Marketers, Gwyneth Paltrow would like to sell you an ad.
Goop, the email newsletter and website from the actress, will start running advertising to help bolster revenue at the company, which until now had relied on e-commerce sales and affiliate links (where companies pay for links directing traffic to their site). Alison Koplar Wyatt, a former ad-sales executive at style website Refinery29, is joining Goop as its first chief revenue officer. She is responsible for building the site's advertising business and hiring a team.
"We don't want to bring on partners that aren't relevant to the site just to make revenue," she said. "Instead, it's about building it in conjunction with commerce."
The site is talking with several potential advertisers, but has not inked any deals yet.
Ms. Paltrow started Goop in 2008 as an email newsletter and blog to share her favorite things. It's grown into a website with articles about clothes, food, travel destinations, beauty products and more. That's put her in competition with the original lifestyle guru, Martha Stewart, who took a swipe at Ms. Paltrow in the pages of Porter magazine last year.

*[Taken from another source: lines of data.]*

At the optB88-vdW//r2SCAN+rVV10 level, the reaction [CH2O3S]H* + RuO4 → [CH2O3S]ORuO2(OH)* at a full inhibitor layer of methanesulfonic acid (bound by MeSO3H → CH3SO3* + ½ H2; 5.4 per nm²) on bare Cu(111) (1.48 nm² cell) (remark: not checked against measurements; the reference layer relaxed to a lower form) shows a reaction energy (from the separated reactants to the adsorbed products) of -0.98 eV.

At the rev-vdW-DF2 level, the reaction Al(EtCp)(CH3)* → Al(EtCp)* + CH3* on Al-terminated RuAl(100) (remark: this method puts whole depositions too far uphill) shows a reaction energy (each species adsorbed separately) of 0.50 eV.

According to rev-vdW-DF2//r2SCAN+rVV10, the reaction MoCp2H2 → MoH(C5H5)2* + H* (MoCp2H2 = bis(cyclopentadienyl)dihydridomolybdenum) at a full inhibitor layer of bis(dimethylamino)dimethylsilane (bound by SiMe2(NMe2)2 → SiC4H12N* + C2H6N*; 1.3 per nm²) on bare tungsten(110) (supercell area of 1.48 nm²) (remark: not checked against measurements; the inhibitors move aside, over an unknown barrier) has a reaction energy (from the separated reactants to the adsorbed products) of 0.74 eV.

At the RPBE//rev-vdW-DF2 level, opening of the adsorbed cyclo[CCCCHCHCH] ring into CCHCHCHCC* on Al-terminated Al<sub>3</sub>Ti(110) (remark: not checked against measurements) shows a reaction energy (each species adsorbed separately) of 0.92 eV.

According to rev-vdW-DF2//r2SCAN+rVV10, the reaction Hf(NEtMe)4 → Hf(NEtMe)3* + NEtMe* (Hf(NEtMe)4 = tetrakis(ethylmethylamido)hafnium) at a full inhibitor layer of bis(dimethylamino)dimethylsilane (bound by SiMe2(NMe2)2 → SiC6H17N2* + ½ H2; 1.9 per nm²), less one molecule per cell, on bare ruthenium(0001) (supercell area of 1.57 nm²) (remark: not checked against measurements) has a reaction energy (from the separated reactants to the adsorbed products) of -0.35 eV.

At the RPBE//rev-vdW-DF2 level, the reaction CH3CH2CH* → CH3CH2C* + H* on Ni/Si-terminated NiSi(010) (axes b < a < c) (remark: not checked against measurements) shows a reaction energy (each species adsorbed separately) of 0.27 eV.

According to rev-vdW-DF2, AlH(CH<sub>3</sub>)Cl(a) → AlH(CH<sub>3</sub>)(a) + Cl(a) on Al<sub>3</sub>Sc(111)-Al/Sc (remark: this method puts whole depositions too far uphill) has a reaction energy (each species adsorbed separately) of -0.33 eV.

At the HSE06-D3(BJ)//r2SCAN+rVV10 level, the reaction PhPO3H2 → C6H6O3P* + H* (by O-H scission; PhPO3H2 = phenylphosphonic acid) on a-Al<sub>2</sub>O<sub>3</sub> (7.2 OH/nm²) (supercell area of 1.11 nm²) (remark: not checked against measurements; one patch of a glass that a learned potential made; other bonds change too; the slab has a lower form) shows a reaction energy (from the separated reactants to the adsorbed products, with the surface annealed) of -2.58 eV.

At the ωB97M-V//r2SCAN+rVV10 level, the reaction O-H* + HfCp(NMe2)3 → O-Hf(C5H5)(NMe2)2* + HNMe2 (HfCp(NMe2)3 = (cyclopentadienyl)tris(dimethylamido)hafnium) at a full inhibitor layer of butanoic acid (bound by nPrCOOH + OH* → C4H7O2* + H2O; 3.4 per nm²), less one molecule per cell, on a-SiO<sub>2</sub> (4.1 OH/nm²) (supercell area of 1.45 nm²) (remark: not checked against measurements; one patch of a glass that a learned potential made; the slab has a lower form) shows a reaction energy (from the separated reactants to the adsorbed products) of -2.46 eV.

At the r2SCAN+rVV10 level, the etch step *MoI + *I → MoI2(g) (the Mo is an adatom, and takes I from the terrace) on Mo(110) with 3.6×10¹⁴ I/cm² on its terrace (cell area 1.12 nm²) (remark: not checked against measurements; other bonds change too; the open-shell product is less sure) shows a reaction energy (to the separated products) of 6.18 eV, a desorption energy of the gaseous product of 6.16 eV and a desorption energy of the gaseous product (from its lowest adsorbed form found) of 6.38 eV.

At the rev-vdW-DF2 level, the reaction Zr(CH3NCH2)(N(CH3)2)* → Zr(N(CH3)2)* + CH3NCH2* on Si-terminated ZrSi2(021) (axes c < a < b) (remark: this method puts whole depositions too far uphill) shows a reaction energy (each species adsorbed separately) of 0.12 eV.

At the rev-vdW-DF2//r2SCAN+rVV10 level, the reaction Ru(tmm)(CO)3 → Ru(tmm)(CO)2* + CO* (Ru(tmm)(CO)3 = tricarbonyl(trimethylenemethane)ruthenium) at a full inhibitor layer of acetylacetone (enol) (bound by Hacac → C5H7O2* + ½ H2; 2.4 per nm²) on bare platinum(111) (supercell area of 1.67 nm²) (remark: not checked against measurements) shows a reaction energy (from the separated reactants to the adsorbed products) of -0.44 eV.

At the RPBE//r2SCAN+rVV10 level, the reaction SiH2* → Si* + H2(g) (elimination from an adsorbed fragment; the group's H leaves with one of its own H atoms) bridging neighbouring atoms of two dimers in one row (Ge and Ge) on otherwise bare Si(001)-2×1 with a single-atomic-layer Ge termination (surface supercell of 2.36 nm²) (remark: not checked against measurements; the reference surface relaxed to a lower form) shows a reaction energy (to the separated products) of 0.78 eV, a reaction energy (to the adsorbed products, before desorption) of 0.79 eV and a desorption energy of the gaseous product of -0.01 eV.

At the RPBE//rev-vdW-DF2 level, CoHCl(a) → CoCl(a) + H(a) on CoAl(110)-Al/Co (remark: this method puts whole depositions too far uphill; the program warned about an electronic state) shows a reaction energy (each species adsorbed separately) of -0.34 eV.

At the rev-vdW-DF2//r2SCAN+rVV10 level, the reaction O-H* + MoO2(acac)2 → O-MoO(OH)(acac)2* (MoO2(acac)2 = bis(acetylacetonato)dioxomolybdenum) on β-Si<sub>3</sub>N<sub>4</sub>(0001) with 6.0 OH/nm² and 6.0 NH/nm² (supercell area of 1.50 nm²) (remark: not checked against measurements; the slab has a lower form) shows a reaction energy (from the separated reactants to the adsorbed products) of -0.49 eV.

According to HSE06-D3(BJ)//r2SCAN+rVV10, the reaction Mo(NMe2)4 → Mo(NMe2)3* + NMe2* (with further changes of bonds; Mo(NMe2)4 = tetrakis(dimethylamido)molybdenum) on Cu2O(100) with 5.6 bridging OH per nm² (a model of copper's native oxide) (1.43 nm² cell) (remark: not checked against measurements; other bonds change too) has a reaction energy (from the separated reactants to the adsorbed products) of -1.63 eV.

"She just needs to be quiet," Ms. Stewart said. "She's a movie star. If she were confident in her acting, she wouldn't be trying to be Martha Stewart."
A month later, Ms. Paltrow hired former Martha Stewart Living Omnimedia CEO Lisa Gersh to serve as Goop's chief executive.
But Ms. Koplar Wyatt doesn't see them as direct competitors. "That's not the audience we'll be looking to capture," she said. The Goop audience "wants to have that gorgous arrangement Martha would make, but they don't have time to DIY it, so they want to know the best place to buy it."
The audience, however, remains relatively small. Digital measurement firm ComScore doesn't track the site's visitors because there are so few, according to a ComScore spokesman. A Goop spokeswoman declined to share the site's traffic totals or its number of email subscribers.
Goop, which is unprofitable, is investing in rebuilding and restructuring its staff. The site employs 22 people, split between New York, where the commercial team is headquartered, and L.A., home of the creative side. Ms. Paltrow, an Academy Award-winning actress, is in the L.A. office every day, according to Ms. Koplar Wyatt. "She is involved and accountable with the business," she said.
The company declined to discuss revenue, but a New York Times report said Goop generated about £1.1 million in revenue in 2012. Sales are listed in British pounds because the company was formerly based in the U.K., but has relocated to the U.S.